The report by think tank The King’s Fund analysed data from the Health Survey for England to map the levels of smoking, excessive drinking, poor diet and lack of exercise between 2003 and 2008.
It was found the proportion of the population engaging in three or four of the unhealthy behaviours fell by 8% over the five-year period – down from 33% to 25%.
However, the proportion of manual workers and people with no qualifications engaging in all four behaviours remained unchanged.
As a result, the gap between higher and lower socio-economic groups has widened – those with no qualifications are five times more likely to engage in all four behaviours than better educated groups, compared to only three times as likely in 2003.

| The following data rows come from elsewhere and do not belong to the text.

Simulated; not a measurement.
{"formula": "Zr3Co2", "space_group": "C2/m", "property": "magnetic ground state among collinear orders", "method": {"name": "r²SCAN", "program": "dft", "known_error": "On metals of V to Ni other than oxides and halides in our tests, it told rightly whether a magnet has a net moment or is an antiferromagnet in 82 of 96, made strong magnets' net moments 14% too large on average, and gave moments to 13 of 22 that have no magnetic order. Its competing phases and elements may have used any of our builds. Put on one zero, their energies agreed within 0.13 meV per atom in nine of ten, but about one magnetic run in fifty ended in another state."}, "notes": ["The moments are spins alone, and a site's is that within a sphere whose radius is about 0.4 of its atom's shortest bond.", "A label such as Zr1 counts that element's sites, in the structure's order.", "The polarisation is averaged over about 0.1 eV.", "Moments that are too large can reverse the polarisation's sign, as they do in iron.", "r²SCAN puts the magnetic metals Cr, Fe and Co too low in energy beside many of their compounds, so one that has been made can seem unstable, most of all where that element is among its competing phases.", "In our tests r²SCAN made most magnetic metals' net moments too large, a few by over half. A weak moment can be several times too large, and even a large one may not be real."], "caution": "Some of these results are doubtful; see the notes after them.", "values": {"magnetic_order": "ferrimagnetic", "kind_of_order_is_decided_in_this_method": false, "net_moment_μB_per_formula_unit": 0.46, "magnetisation_T": 0.06, "site_moments_μB": {"Zr1": 0.05, "Zr2": 0.07, "Zr3": -0.03, "Co1": 1.0, "Co2": -0.77}, "spin_polarisation_at_fermi_level_percent": 11, "list_of_orders": [{"order": "the ground state's order (spins opposed in all of the Co1–Co2 pairs at 2.70 Å, none of the Co1–Co1 pairs at 2.71 Å and all of the Co1–Co2 pairs at 4.22 Å)", "energy_meV_per_magnetic_atom": 0}, {"order": "spins opposed in all of the Co1–Co2 pairs at 2.70 Å, all of the Co1–Co1 pairs at 2.71 Å and 2/3 of the Co1–Co2 pairs at 4.22 Å", "energy_meV_per_magnetic_atom": 3.0}, {"order": "spins opposed in none of the Co1–Co2 pairs at 2.70 Å, all of the Co1–Co1 pairs at 2.71 Å and all of the Co1–Co2 pairs at 4.22 Å", "energy_meV_per_magnetic_atom": 3.9}]}, "structure": {"cell": {"a": 12.945, "b": 3.217, "c": 9.011, "beta": 106.92}, "sites": [["Zr", "4i", 0.0953, 0, 0.1689], ["Zr", "4i", 0.3526, 0, 0.1209], ["Zr", "4i", 0.3662, 0, 0.4973], ["Co", "4i", 0.029, 0, 0.6573], ["Co", "4i", 0.247, 0, 0.7329]], "relaxed_in": "r²SCAN", "starting_structure": "a calculated one, made by putting other elements into a structure from the Materials Project or the Crystallography Open Database and relaxing it with the learned potential PET-OMat"}, "ground_state": {"method": "r²SCAN", "program": "dft", "energy_above_hull_meV_per_atom": 63}, "notes_on_the_results": {"notes": ["By their coarse meshes of k-points, the list's energies can be several meV off.", "The magnetic order is undecided, since the lowest states are too close to rank with confidence. One of them has opposed spins and no net moment, and the values are for another. Spins are opposed in all of the Co1–Co2 pairs at 2.70 Å and in none of the Co1–Co1 pairs at 2.71 Å.", "This is the lowest state found from 26 collinear starts. The list's distances and energies, per Co, are from rougher runs with fewer k-points, on the structure relaxed from parallel spins. Some spins of a parallel start turned over by themselves, so there is no relaxed parallel state to compare with. The list leaves out further states, from +5.4 up."]}}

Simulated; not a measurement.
{"formula": "SrZrF6", "space_group": "Fm-3m", "property": "band gap under pressure", "method": {"name": "r²SCAN, from cells of slightly less and more volume with the shape and atoms relaxed, at 0 K", "program": "dft", "known_error": "In our tests of r²SCAN on nine mostly stiff crystals without moments, the gap's dE/d ln V was on average 1.0 eV from the measured one and its dE/dP 7 meV per GPa, though a soft crystal's error per GPa can be many times that."}, "notes": ["The remaining notes are on the crystal's structure and ground state.", "The gap of a halide in r²SCAN is typically 25 to 35% too narrow, by our tests."], "caution": "The crystal's structure or ground state is in some doubt; see the notes after the results.", "structure": {"cell": {"a": 8.864}, "sites": [["Sr", "4a", 0, 0, 0], ["Zr", "4b", 0.5, 0.5, 0.5], ["F", "24e", 0.2726, 0, 0]], "relaxed_in": "r²SCAN", "starting_structure": "a calculated one from the Open Quantum Materials Database"}, "values": {"gap_slope_with_pressure_meV_per_GPa": 56.5, "gap_slope_with_log_volume_eV": -2.91, "least_direct_gap_slope_with_log_volume_eV": -2.91, "hydrostatic_bulk_modulus_GPa": 51.4}, "ground_state": {"method": "r²SCAN", "program": "dft", "energy_above_hull_meV_per_atom": 58, "band_gap_eV": 7.8, "magnetic_order": "none"}, "notes_on_the_results": {"notes": ["With 2% less and more volume (steps of 0.02 in ln V), and the shape and atoms relaxed, the pressure changes by +1.09 and −0.97 GPa, which is a bulk modulus of 51.4 GPa.", "The r²SCAN gap changes by +60 meV when squeezed and by −56 meV when stretched, so dE/d ln V is −2.91 eV and dE/dP is 56.5 meV per GPa.", "The gap stays direct, so the least direct gap has nearly the same slope.", "The remaining notes are on the crystal's structure and ground state.", "The crystal lies 58 meV per atom above another structure of this formula, one from the Materials Project in space group Cmme."]}, "run_times": {"this_property": ["r²SCAN relaxation in a fixed cell, 3 runs (8 atoms, 6×6×6 k-mesh): from 10 s (2 steps) to 14 s (3 steps) on 4 vCPUs (Intel Xeon), summing to 35 s.", "r²SCAN single point with band energies, 3 runs (8 atoms, 4×4×4 k-mesh, bands at 22 k-points): 7 s each on 4 vCPUs (Intel Xeon), summing to 21 s.", "Together these used 3.7 vCPU-minutes."]}}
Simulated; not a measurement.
{"formula": "Pr2AuP3", "space_group": "Pnma", "property": "surface energy and work function", "of": {"face": "(0 0 1)", "termination": "PrP, with Au at 1.00 Å beneath it as cut"}, "method": {"name": "r²SCAN on a slab", "program": "our DFT code", "known_error": "In our r²SCAN tests, work functions were 0.2 eV too low on average and up to 0.7 (37 faces of 16 crystals), and five elements' mean surface energies within 21% of measurement; compounds' are untested."}, "notes": ["The surface stress is rough: in our test on one face of a metal, it went from 0.8 to 1.9 N/m with the mesh and the thickness.", "The slab is bare and stoichiometric. A learned potential (PET-OMat) chose its cut and starting positions, from which r²SCAN relaxed it. A reconstruction may have been missed, and no other thickness was tried.", "The values leave out spin–orbit coupling.", "The remaining notes are on the crystal's structure and ground state.", "Pr is calculated as trivalent, with its 4f electrons held in the core, so their moment and levels are left out. Its PAW file is pslibrary's, regenerated with an added f projector that was set by agreement with VASP.", "The ground state's values with spin–orbit coupling are our DFT code's without it, plus the changes that VASP finds in r²SCAN, since our DFT code can't add it with our PAW files that hold 4f electrons in the core."], "values": {"surface_energy_J_per_m2": 0.96, "work_function_eV": 2.77, "tensile_surface_stress_averaged_over_directions_N_per_m": 0.2, "outer_atoms_move_out_from_slab_middle_A": {"P": 0.07, "Pr": -0.26}}, "structure": {"cell": {"a": 7.793, "b": 4.217, "c": 16.391}, "sites": [["Pr", "4c", 0.0917, 0.25, 0.2064], ["Pr", "4c", 0.2356, 0.25, 0.4791], ["Au", "4c", -0.0034, 0.25, 0.6433], ["P", "4c", 0.036, 0.25, 0.9048], ["P", "4c", 0.2031, 0.25, 0.7975], ["P", "4c", 0.3857, 0.25, 0.0918]], "relaxed_in": "r²SCAN", "starting_structure": "a measured one from the Crystallography Open Database", "slab": {"atoms": 24, "thickness_A": 16.4, "surface_cell": {"a": 4.22, "b": 7.79, "gamma": 90.0}}}, "ground_state": {"method": "r²SCAN", "program": "our DFT code", "energy_above_hull_meV_per_atom": 40, "magnetic_order_without_4f_moments": "none"}, "notes_on_the_results": {"notes": ["The cut breaks 12.2 Pr–Au (3.32 Å) and 12.2 Pr–P (3.04 Å) bonds per nm², besides 6.1 Au–P (3.00 Å) contacts, for the two new faces together.", "Another cut of this face gives 1.07 J/m²."]}, "run_times": {"this_property": ["The learned potential PET-OMat, first guess at the structure, which DFT may not use (24 atoms): 12 s on 4 vCPUs (AMD EPYC).", "The learned potential PET-OMat, screening and relaxations of candidate slabs, 5 runs: from 59 s (at most 112 atoms, 1 face) to 6.9 min (at most 112 atoms, 13 faces) on 16 vCPUs, summing to 13 min.", "Our DFT code, r²SCAN relaxation in a fixed cell, 5 runs (cell with vacuum): from 43 s (24 atoms, 45 k-points, 8 steps) to 3.3 min (48 atoms, 27 k-points, 7 steps) on 16 vCPUs (Intel Xeon), summing to 7.5 min.", "Our DFT code, r²SCAN single point, 8 runs: from 32 s (24 atoms, 91 k-points, cell with vacuum) to 1.8 min (48 atoms, 52 k-points, cell with vacuum) on 16 vCPUs (Intel Xeon), summing to 8.6 min.", "Together these used 7.7 vCPU-hours.", "These runs were for 5 cuts of its faces together."]}}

“Our research highlights an unsung public health success – a reduction in multiple unhealthy lifestyle behaviours among the general population,” said David Buck, Senior Fellow at The King’s Fund and lead author of the report.
“However, the lack of progress among lower socio-economic and educational groups is worrying and has exacerbated health inequalities.
“If the government is serious about improving the health of the poorest fastest, it must focus on reducing multiple unhealthy risky behaviours among the poorest groups, rather than only relying on focused on single behaviours.”
The thinktank has urged public health policy makers to focus more on tackling multiple behaviours and targeting those in lower socio-economic and educational groups.